When they produce work without really absorbing it deeply, just getting the steps done without reflecting on them, I wish they had stopped me and said “We really don’t get this!” But when they don’t produce anything and tell me “We really don’t get this!”, I wish they would not give up, keep looking, keep going. It seems I may be trapping them in some conflicting expectations.
What’s in between being stopped cold, and getting someone (me, another student) to show you a procedure you can carry out mindlessly? Prior to having any understanding, what’s in between is to “try something”. What does that mean? When I solve math problems, it means executing one or another procedure on paper and then looking at the result to see if it seems to move me toward a solution.

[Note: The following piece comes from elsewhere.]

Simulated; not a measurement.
{"formula": "Rb2CmO3", "space_group": "C2/m", "property": "plasma frequency and Fermi velocity", "method": {"name": "r²SCAN", "program": "The DFT code and BoltzTraP2 26.3.1", "known_error": "In our tests on 28 metals, its plasma frequencies missed the measured ones by 13% in the median and were mostly too high, most of all in the magnets Fe and FeSn, at 1.7 and 2.6 times the measured."}, "notes": ["BoltzTraP2 interpolated the bands from 728 irreducible k-points. The sums over the Fermi surface are at 300 K, without spin–orbit coupling. The plasma frequency is Drude's, unscreened. All electrons are taken to have one mean free path λ, which isn't calculated. Correlations that make electrons heavier are left out.", "In reality an actinide's 5f bands are much changed by spin–orbit coupling and by correlation, which are left out, so these figures are only a rough guide wherever those bands reach the Fermi level.", "These are the figures of the magnetic order that is given, and can change much with that order.", "The remaining notes are on the crystal's structure and ground state.", "Nearly all the compounds of Cm from which the hull is built are copies of like elements' compounds, so a missing competing phase is likelier than usual.", "A partly filled 5f shell has several states in r²SCAN, and a calculation can end in one that is up to 0.1 eV per atom above the lowest, with another gap and another ranking of the magnetic orders.", "The ground state's moments on curium are the spins alone, without the orbital moments that spin–orbit coupling brings. The real moments on curium, and their order, may be quite different, or they may vanish.", "r²SCAN can choose the wrong magnetic order in a metal."], "caution": "The crystal's structure or ground state is in some doubt; see the notes after the results.", "structure": {"cell": {"a": 6.321, "b": 10.907, "c": 6.92, "beta": 108.16}, "sites": [["Rb", "2a", 0, 0, 0], ["Rb", "2d", 0, 0.5, 0.5], ["Rb", "4g", 0, 0.3448, 0], ["Cm", "4h", 0, 0.1672, 0.5], ["O", "4i", 0.1673, 0, 0.6858], ["O", "8j", 0.2347, 0.1992, 0.3104]], "relaxed_in": "r²SCAN", "starting_structure": "a guess, made by putting other elements into another crystal's structure, with its cell estimated from like compounds, by learned potentials and a fit to DFT's volumes"}, "values": {"plasma_frequency_eV": 0.84, "rms_fermi_velocity_1e5_m_per_s": 1.01, "resistivity_times_mean_free_path_1e-16_ohm_m2": 82.4, "lowest_plasma_frequency_eV": 0.67, "highest_plasma_frequency_eV": 0.91, "resistivity_times_mean_free_path_along_best_axis_1e-16_ohm_m2": 71.9, "resistivity_times_mean_free_path_along_worst_axis_1e-16_ohm_m2": 107, "spin_polarisation_of_current_percent": 100}, "ground_state": {"method": "r²SCAN", "program": "dft", "energy_above_hull_meV_per_atom": 8, "magnetic_order": "ferromagnetic"}, "notes_on_the_results": {"notes": ["The plasma frequency is 0.67 eV at 5° from the normal to the ab plane and 0.91 across that direction, with a root mean square of 0.84.", "The resistivity times λ is 71.9 × 10⁻¹⁶ Ω m² along b, 76.3 at 6° from the normal to the bc plane and 107 at 6° from c, with a harmonic mean of 82.4.", "The mean plasma frequency is 0.84 eV for the majority spin and 0.00 eV for the minority spin, which add in squares. In these sums the two spins have 0.50 and 0.00 states per eV and atom. With one relaxation time, the current's spin polarisation is 100%, in favour of the majority spin.", "The remaining notes are on the crystal's structure and ground state.", "r²SCAN puts the filled 5f levels of curium too high and the empty ones too low, which can close a gap, and then makes its magnetic order unreliable. Such salts are usually insulators, so the real crystal may well have a gap."]}, "run_times": {"this_property": ["r²SCAN single point with band energies, 6 runs (12 atoms, 450 k-points, spin-polarised): from 99 s (bands at 320 k-points) to 3.0 min (bands at 364 k-points) on 16 vCPUs (Intel Xeon), summing to 13 min.", "BoltzTraP2, band interpolation and Boltzmann transport, 3 runs (12 atoms, 5 bands): from 2 s (107 irreducible k-points) to 3 s (728 irreducible k-points) on 4 vCPUs (AMD EPYC), summing to 8 s.", "Together these used 3.6 vCPU-hours."]}}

Miguel Cura, one of my coaches (I am lucky to have a number of great coaches this year), pointed out that many of my students don’t know how to represent their guesses, conjectures, and trials-and-errors on paper. They know how to do guess-and-check by substituting values and simplifying, but rewriting expressions, substituting variables, factoring expressions and other techniques are all things they’ve learned to do when told, but not things that occur to them to try, just to see if the result looks like something they can move forward from.

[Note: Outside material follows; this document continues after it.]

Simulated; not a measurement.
{"formula": "CaIn2O4", "space_group": "Fd-3m", "property": "surface energy and band edges", "of": {"face": "(1 1 0)", "terminations": ["half a plane of O, with In at 0.18 Å beneath it as cut", "half a plane of O, with CaInO2 at 1.46 Å beneath it as cut"]}, "method": {"name": "r²SCAN on a slab", "program": "dft"}, "notes": ["The cut leaves half of one plane on each side, and a face that ends in a whole plane can have very different values.", "The cut breaks 11.5 In–O (2.20 Å) and 4.9 Ca–O (2.23 Å) bonds per nm², for the two new faces together.", "The slab's two sides differ, so its energy and stress are their means, and any pair of numbers is in the order of the terminations.", "The slab is bare and stoichiometric. A learned potential (PET-OMat) chose its cut.", "The remaining notes are on the crystal's structure and ground state.", "The gap in r²SCAN is typically 20 to 30% too narrow, by our tests."], "caution": "Some of these results are doubtful; see the notes after them.", "values": {"mean_surface_energy_J_per_m2": null, "ionisation_energy_eV": null, "electron_affinity_eV": null}, "structure": {"origin_choice": 2, "cell": {"a": 9.28}, "sites": [["Ca", "8a", 0.125, 0.125, 0.125], ["In", "16d", 0.5, 0.5, 0.5], ["O", "32e", 0.264, 0.264, 0.264]], "relaxed_in": "r²SCAN", "starting_structure": "a calculated one from the Materials Project", "slab": {"atoms": 84, "thickness_A": 19.7, "surface_cell": {"a": 6.56, "b": 9.28, "gamma": 90.0}}}, "ground_state": {"method": "r²SCAN", "program": "dft", "energy_above_hull_meV_per_atom": 16, "magnetic_order": "none"}, "notes_on_the_results": {"notes": ["As cut, the slab has an electric field inside, from a polar cut or from charge that passes between its sides, and it wasn't relaxed. Another termination of this face needn't have one. Such a field tilts a slab's levels, and makes its energy depend on its thickness. So its figures are unreliable, and none is given as a value.", "The remaining notes are on the crystal's structure and ground state.", "The crystal lies 16 meV per atom above another structure of this formula, one built by analogy with a form of SrIn₂O₄, in space group Pnma."], "on_the_method": {"known_error": "None applies, since it gives no value."}}, "run_times": {"this_property": ["The learned potential PET-OMat, first guess at the structure, which DFT may not use (14 atoms): 10 s on 4 vCPUs (Intel Xeon).", "The learned potential PET-OMat, screening and relaxations of candidate slabs, 4 runs (at most 128 atoms): from 76 s (1 face) to 11 min (7 faces) on 16 vCPUs (AMD EPYC), summing to 22 min.", "r²SCAN single point, 18 runs: from 16 s (84 atoms, 2 k-points, cell with vacuum) to 6.4 min (112 atoms, 30 k-points, cell with vacuum) on 16 vCPUs (AMD EPYC), summing to 37 min.", "r²SCAN single point, 5 runs (14 atoms): from 10 s (72 k-points) to 2.5 min (1,080 k-points) on 4 vCPUs (AMD EPYC), summing to 5.5 min.", "r²SCAN single point, 2 runs (28 atoms): 12 s (54 k-points) and 13 s (48 k-points) on 4 vCPUs.", "r²SCAN single point (84 atoms, 8 k-points, cell with vacuum): 4 s on one H100 GPU.", "r²SCAN single point, 3 runs: from 55 s (112 atoms, 9 k-points, cell with vacuum) to 59 s (28 atoms, 117 k-points) on 16 vCPUs, summing to 2.8 min.", "r²SCAN relaxation in a fixed cell, 2 runs (cell with vacuum): 61 s (84 atoms, 6 k-points, 4 steps) and 2.1 min (112 atoms, 4 k-points, 6 steps) on 16 vCPUs.", "r²SCAN relaxation in a fixed cell (84 atoms, 4 k-points, cell with vacuum, 5 steps): 98 s on 4 vCPUs (AMD EPYC 9R45).", "r²SCAN relaxation in a fixed cell, 3 runs (cell with vacuum): from 84 s (140 atoms, 4 k-points, 5 steps) to 2.7 min (168 atoms, 4 k-points, 6 steps) on 16 vCPUs (AMD EPYC), summing to 6.1 min.", "r²SCAN single point with band energies, 3 runs (cell with vacuum): from 3.9 min (140 atoms, 9 k-points, bands at 12 k-points) to 5.9 min (168 atoms, 9 k-points, bands at 14 k-points) on 16 vCPUs (AMD EPYC), summing to 15 min.", "r²SCAN single point with band energies (14 atoms, 4×4×4 k-mesh, bands at 1 k-point): 8 s on 4 vCPUs (AMD EPYC).", "HSE06 single point with band energies (14 atoms, 4×4×4 k-mesh, bands at 1 k-point): 23 s on 16 vCPUs (Intel Xeon).", "HSE06 single point, 3 runs (cell with vacuum): from 82 s (84 atoms, 2 k-points) to 6.6 min (112 atoms, 4 k-points) on 16 vCPUs (AMD EPYC), summing to 10 min.", "Together these used 26 vCPU-hours and 4 s of an H100.", "These runs were for 8 cuts of its faces together."]}}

Ben’s right: the problems are too hard at this stage. But not grasping the nature of the puzzle being posed is only half the reason. The other half is, I want them to keep looking, but “looking” at this stage usually means rewriting things many different ways without knowing in advance how it’s going to work out, and they are unfamiliar with that whole mode of exploration.

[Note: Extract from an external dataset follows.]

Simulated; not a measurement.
{"formula": "Ca4Si2O7F2", "space_group": "P2_1/c", "property": "point defect", "of": {"defect": "La on Ca's site", "site": ["Ca", "4e", 0.0296, 0.0847, 0.3159]}, "method": {"name": "r²SCAN supercell at one k-point, searched from several starting structures in PBEsol, corrected for its size, and set against HSE06's band edges", "program": "VASP 6.6.1, with our DFT code for the band edges and the permittivity, and pydefect 0.10.1 for the correction"}, "notes": ["Where La has a partly filled d or f shell, its levels are less sure, since r²SCAN misplaces such a shell.", "The remaining notes are on the crystal's structure and ground state.", "The gap in r²SCAN is typically 20 to 30% too narrow, by our tests."], "caution": "Some of these results are doubtful; see the notes after them.", "values": {"host_band_gap_eV": 6.45, "stable_charges": [1, 0], "further_charges_may_be_stable": true, "transition_levels": [{"charges": "+1/0", "above_valence_band_eV": null, "below_conduction_band_eV": null}], "formation_energy_with_fermi_level_at_valence_band_top_eV": {"+1": -4.15, "0": null, "-1": 7.51}, "formation_energy_with_fermi_level_in_mid_gap_eV": -0.92, "growth_for_these_energies": {"favours_the_defect": "most", "chemical_potentials_from_elements_at_0_K_eV": {"La": -2.19, "Ca": -1.73}, "in_equilibrium_with": ["elemental Si", "solid CaF₂ from the Materials Project", "solid Ca₂SiO₄ from the Materials Project", "solid CaLa₄Si₃O₁₃ from the Materials Project"]}, "unpaired_electrons": {"+1": 0, "0": 1}}, "structure": {"cell": {"a": 7.524, "b": 10.527, "c": 10.88, "beta": 109.5}, "sites": [["Ca", "4e", 0.0296, 0.0847, 0.3159], ["Ca", "4e", 0.1639, 0.6326, 0.586], ["Ca", "4e", 0.3298, 0.1351, 0.9239], ["Ca", "4e", 0.4703, 0.5964, 0.2007], ["Si", "4e", 0.227, 0.194, 0.6326], ["Si", "4e", 0.3477, 0.6918, 0.8778], ["O", "4e", 0.0887, 0.2358, 0.4904], ["O", "4e", 0.2184, 0.0467, 0.67], ["O", "4e", 0.2291, 0.2187, 0.2559], ["O", "4e", 0.2209, 0.7195, 0.2599], ["O", "4e", 0.3024, 0.5447, 0.8374], ["O", "4e", 0.3612, 0.7324, 0.0242], ["O", "4e", 0.4363, 0.2292, 0.6209], ["F", "4e", 0.0748, -0.0005, 0.8968], ["F", "4e", 0.4274, 0.505, 0.6003]], "relaxed_in": "r²SCAN", "starting_structure": "a measured one from the Crystallography Open Database"}, "ground_state": {"method": "r²SCAN", "program": "our DFT code", "energy_above_hull_meV_per_atom": 0, "magnetic_order": "none"}, "notes_on_the_results": {"notes": ["Charges from +1 to −1 were calculated, in a supercell of 120 atoms whose images lie 11.0 Å apart. There, at one mean-value k-point, away from Γ, VASP relaxed 15 defect structures with PBEsol, and then, with r²SCAN, the best at each charge that the defect held. A relaxation stops, often at its first step in the second functional, once it is predicted to gain under 4 meV more in the first or 8 meV in the second, and that gain is counted. One that runs out of steps may have up to 50 meV left. The size correction (after Kumagai and Oba) uses a static permittivity of 7.8 to 9.0 by axis. Of three sites it is on the one that is lowest at a charge of +1, by 0.40 and 0.43 eV in PBEsol. Its other charges were started only there, and on another site its levels may differ. Of the four sites that Ca has, only three were calculated.", "Aligned by the mean electrostatic potential, HSE06's valence-band top lies 0.79 eV below r²SCAN's, and its conduction-band bottom 0.30 eV above r²SCAN's, whose gap is 5.36 eV with the supercell's settings. Unless it is said below, a deep level stays put while those edges move, so its depth changes by that edge's shift.", "It isn't known whether the defect can turn negative.", "At a charge of +1, it has 6 O at 2.36 to 2.87 Å and 1 F at 2.54 Å, where Ca had 5 O at 2.28 to 2.41 Å and 1 F at 2.36 Å, and lies 0.3 Å off the site. At a charge of 0 the defect has the localised electron. 100% of its orbital is on one La. The La's 6 bonds to O, of 2.36 to 2.87 Å, lengthen by between 0.12 and 0.19 Å, and its bond to F, of 2.54 Å, lengthens by 0.11 Å.", "At a charge of −1 it or the atoms near it can rearrange, but the best such structure that was found misses being stable by 0.10 eV where it comes nearest: it has 5 O at 2.37 to 2.51 Å and 1 F at 2.53 Å, where Ca had 5 O at 2.28 to 2.41 Å and 1 F at 2.36 Å, and lies 0.3 Å off the site, and one Si atom has moved 1.0 Å off its site.", "The following capture's numbers are only for information, and aren't settled, since the energy of one of its two charges isn't. At a charge of 0 the defect can capture a hole from the valence-band top, which frees 5.11 eV. The atoms then move, by 3.4 amu^½ Å in mass-weighted distance, and give 1.40 eV to phonons, so the emission peaks at 3.71 eV. Of that relaxation, 0.43 eV is the correction for the cell's size, mostly for the ions' polarisation beyond it. The motion and its forces are only those within the cell. By the forces that set off that motion, the phonons' mean energy is 63 meV, and so the Huang–Rhys factor is 22. That makes the band 0.70 eV wide at half its height in the cold, and 0.76 eV at 300 K. The two states' parabolas cross 2.5 eV up, which is the classical barrier to capture without light. Any error in HSE06's gap passes into these energies.", "At a charge of 0 the electron settles on La, whose empty 4f levels r²SCAN puts too low, so that charge's energy and levels aren't settled.", "These numbers aren't settled, and are only for information. With the Fermi level at the valence-band top, the formation energy came out at 0.96 eV at a charge of 0. A localised carrier's energy is from an orbital of the distorted cell without it, and moves with its band edge from r²SCAN to HSE06. Counted from the valence-band top, the runs put the level (+1/0) at 5.11 eV.", "F₂ and O₂ are taken as no richer than at 1000 K and 1 bar, and all else is at 0 K. With the Fermi level less than 4.15 eV above the valence-band top its energy is below zero, so it would form until it had pushed the Fermi level back.", "Only the nearest neighbours are listed, so longer bonds may be left out. HSE06 often makes so wide a gap too narrow, by a few tenths of an eV or, in the widest, by over 2 eV, so levels may lie further from one edge or both than is given, and one just inside the true gap may be missed. The edges' error also passes into the formation energies of charged states, and of those with a shallow or localised carrier."], "on_the_method": {"known_error": "Twenty donors' levels were 0.15 eV from measured ones on average, but the seven deeper than 0.1 eV were 0.4 off and the worst 1.4; formation energies were 0.5 eV off for Schottky and Frenkel pairs, nearly all in halides, and a like calculation of neutral oxygen vacancies was 0.8 eV off."}}, "run_times": {"this_property": ["Our DFT code, r²SCAN single point (60 atoms, 20 k-points): 13 s on 16 vCPUs (AMD EPYC).", "Our DFT code, HSE06 single point with band energies (60 atoms, 6 k-points, bands at 1 k-point): 3.2 min on 32 vCPUs (AMD EPYC).", "Our DFT code, r²SCAN single point with band energies (60 atoms, 24 k-points, bands at 4 k-points): 23 s on 16 vCPUs (AMD EPYC).", "Our DFT code, r²SCAN DFPT Γ-point phonons, permittivity and Born charges with their ground state (60 atoms, 20 k-points, further k-points of its own for the field's response): 6.3 min on 16 vCPUs (AMD EPYC).", "pydefect, finite-size charge corrections, 21 runs: 2 to 7 s each on 4 vCPUs, summing to 57 s.", "Its runs, timed or not, include those on the perfect crystal, and any on an element, but not those behind its hull of competing phases."]}}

All the modeling that I’ve done, that other students have done, none of it is showing up on the tests (even from the students who did the modeling!) because they are still trying to memorize routes from A to B rather than wandering around, getting oriented to landmarks, so when they have to get from C to B or from B back to A they can do it because they know the neighborhood.
It’s not the curriculum: CPM is good about this, even explicit about it. It’s just taken me this long to figure out that this is what I need to use these materials to teach them how to do.